ASSIGNMENT: Two lines below mark the span: the one containing "VASP relaxed the" and the one containing "PBEsol (VASP) | 5×5×5 | not given". Set down both, plus every line between, exactly as they stand, and nothing else.
───── DATASET ─────
Sr4ZnCdPb4O2S12 (P-4)

Sr4ZnCdPb4O2S12 was built from Sr2ZnGe2OS6 (P-421m) by replacing 50% of the Zn by Cd in an ordered pattern, then replacing Ge by Pb.

How was it computed?
We optimised the atoms and lattice with plane-wave HSE06 in our DFT code, keeping the symmetry. For comparison we relaxed it with r2SCAN (our DFT code) and the machine-learned potential MACE-MPA-0.

Computing times, on virtual CPUs of a shared AMD EPYC server
Method | k-points | One run
HSE06 (our DFT code) | 2×2×3 | 3 min on 2 CPUs
r2SCAN (our DFT code) | 3×3×4 | 99 s on 2 CPUs
TM (VASP) | 3×3×4 | not given
r2SCAN+rVV10 (our DFT code) | 3×3×4 | 49 s on 2 CPUs
HSE12s (our DFT code) | 2×2×3 | 2.5 min on 2 CPUs
MACE-MPA-0 | n/a | under 1 s on 1 CPU
One run is the wall time to compute the 24-atom cell from scratch, at fixed geometry with those k-points, plus any analysis of its bands, orbitals and charges, which differs between methods. Semilocal runs correct the energies, forces and stresses of HSE06 (our DFT code) and HSE12s (our DFT code) for a coarse k-mesh, and a single run's time leaves them out.

Spin-orbit coupling is left out of the properties listed below, though the crystal holds Pb. The formation energy's elemental references include the S8 molecule. The HSE06 k-mesh is coarse, which can put its gap about 0.05 eV off.

Where are the atoms?
The crystal is tetragonal, P-4 (No. 81), with a = 9.898 Å, c = 6.480 Å. Its sites are O 2g (0, 1/2, 0.226); S 4h (0.636, 0.132, 0.303), 4h (0.069, 0.169, 0.271), 4h (0.342, 0.441, 0.254); Cd 1a (0, 0, 0); Zn 1c (1/2, 1/2, 0); Pb 4h (0.138, 0.367, 0.070); Sr 4h (0.349, 0.155, 0.513).

What does the calculation predict?
Property | Method and value
Band gap (eV) | HSE06 gives 1.96, r2SCAN gives 1.21
Formation energy (eV/atom) | HSE06 gives −1.063, r2SCAN gives −1.175, MACE-MPA-0 gives −0.969
Volume per atom (Å³) | HSE06 gives 26.45, r2SCAN gives 26.38, MACE-MPA-0 gives 26.69
Bulk modulus (GPa) | HSE06 gives 39, r2SCAN gives 41, MACE-MPA-0 gives 35
Harmonic-mean electron mass (m_e) | HSE06 gives 0.234, r2SCAN gives 0.215
Shear modulus (GPa) | HSE06 gives 18, r2SCAN gives 18, MACE-MPA-0 gives 15

In HSE06 the gap is direct.

What is known of its stability?
At 0 K, PBEsol in our DFT code finds no imaginary vibration at the zone centre.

Crystal record: SnMoSe4 (I41md)

SnMoSe4 was derived from SnMoO4 (I41md; itself a constructed crystal) by replacing O by Se.

Method
VASP relaxed the cell in r2SCAN, with PBE PAW potentials (Se, Mo_sv, Sn_d), a 520 eV cutoff, Gaussian smearing of 0.1 eV. A copy was also relaxed with PBEsol (VASP).

Computing times, on virtual CPUs of a shared Intel Xeon server
Method | k-points | One run
r2SCAN (VASP) | 5×5×5 | not given
r2SCAN (GPAW) | 5×5×5 | 36 min on 8 CPUs
PBEsol (VASP) | 5×5×5 | not given
revTPSS (VASP) | 5×5×5 | not given
mBEEF (VASP) | 5×5×5 | not given
HSE06 (VASP) | 6×6×6 | not given
PBEsol+DMFT (w2dynamics) | 6×6×6 | not given
One run is the wall time to compute the 12-atom cell from scratch, at fixed geometry with those k-points, plus any analysis of its bands, orbitals and charges, which differs between methods. HSE06 (VASP) takes its exact exchange from every second k-point along each axis. DMFT's k-points and times are for primitive cells, which can have fewer atoms, and one run covers its bands and all the iterations of its loop.

A machine-learned potential finds that this structure, once disturbed, distorts and gains at least 62 meV per atom.

Structure
The crystal is tetragonal (I41md). Its primitive cell in fractional coordinates:
a, b, c = 7.36, 7.36, 7.36 Å; α, β, γ = 106.86°, 106.86°, 114.82°
Se 0.2078 0.021 0.1868
Se 0.771 0.0842 0.3132
Se 0.8342 0.021 0.8132
Se 0.771 0.4578 0.6868
Se 0.6711 0.4782 0.1929
Se 0.2282 0.5353 0.3071
Se 0.2853 0.4782 0.8071
Se 0.2282 0.9211 0.6929
Mo 0.2505 0.2505 0
Mo 0.0005 0.5005 0.5
Sn 0.7499 0.7499 0
Sn 0.4999 0.9999 0.5

Sn has 6 Se at 2.70 to 2.75 Å; Mo has 6 Se at 2.45 to 2.70 Å.

Properties
Property | Method and value
Formation energy (eV/atom) | r2SCAN gives −0.273, PBEsol gives −0.209
Volume per atom (Å³) | r2SCAN gives 25.41, PBEsol gives 24.82

It has no band gap in r2SCAN. Dynamical mean-field theory (PBEsol+DMFT in w2dynamics; U = 3.7 eV and J = 0.53 eV on Mo d; a static U of 3 eV on Se p) describes the paramagnet at 600 K. Such results depend on U and J, and some true Mott insulators stay metals. The paramagnet is a metal whose quasiparticles are damped, so its mass enhancement is rough. It has a mass enhancement of 1.4 and no large unscreened d moment.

YNb3Al8 (R3m)

YNb3Al8 was built from YZr3Al8 (R3m; itself a constructed crystal) by replacing Zr by Nb.

How was it computed?
r2SCAN: meta-GGA DFT, gave the structure
HSE06: hybrid DFT, relaxed for itself
PBEsol: plane-wave DFT, relaxed for itself

Computing times, on virtual CPUs of a shared AMD EPYC server
Method | k-points | One run
r2SCAN | 7×7×7 | 86 s on 1 CPU
PBEsol | 7×7×7 | 44 s on 1 CPU
r2SCAN+SOC | 7×7×7 | 89 s on 2 CPUs
HSE06 | 7×7×7 | 63 s on 8 CPUs
One run is the wall time to compute the 12-atom cell from scratch, at fixed geometry with those k-points, plus any analysis of its bands, orbitals and charges, which differs between methods.

The resistivity is only the part that phonons cause in a perfect, ordered crystal, by the Boltzmann equation with harmonic phonons and no thermal expansion. In tests, half of 74 compounds measured 1.1 to 2 times r2SCAN's value, or 1.2 to 2.1 times PBEsol's, in part from their defects. A quarter measured more, carbides often several times as much, and a few about a third less than was computed. The mean over directions is the inverse of the mean conductivity, and is near a polycrystal's value. HSE06 tends to make a metal's bands too wide and its moments too large, so a GGA is often nearer to measurement.

Where are the atoms?
The crystal is trigonal, R3m (No. 160, hexagonal axes), with a = 5.212 Å, c = 25.720 Å. Its sites are Al 3a (0, 0, 0.3122), 3a (0, 0, 0.8135), 9b (0.0019, 0.5010, 0.0659), 9b (0.3315, 0.1658, 0.2275); Y 3a (0, 0, 0.9996); Nb 3a (0, 0, 0.1275), 3a (0, 0, 0.5019), 3a (0, 0, 0.6169).

What does the calculation predict?
Property | r2SCAN | HSE06 | PBEsol
Formation energy (eV/atom) | −0.378 | −0.374 | −0.312
Volume per atom (Å³) | 16.81 | 16.74 | 16.60
Resistivity from phonons at 300 K (mean over directions), in μΩ cm | 61.7 | n/a | 67.5
Bulk modulus (GPa) | n/a | n/a | 123

It has no band gap in r2SCAN. It has none in HSE06 either.

What is known of its stability?
At 0 K, r2SCAN finds no imaginary vibration in a supercell of 96 atoms.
─────
ANSWER SPACE:
VASP relaxed the cell in r2SCAN, with PBE PAW potentials (Se, Mo_sv, Sn_d), a 520 eV cutoff, Gaussian smearing of 0.1 eV. A copy was also relaxed with PBEsol (VASP).

Computing times, on virtual CPUs of a shared Intel Xeon server
Method | k-points | One run
r2SCAN (VASP) | 5×5×5 | not given
r2SCAN (GPAW) | 5×5×5 | 36 min on 8 CPUs
PBEsol (VASP) | 5×5×5 | not given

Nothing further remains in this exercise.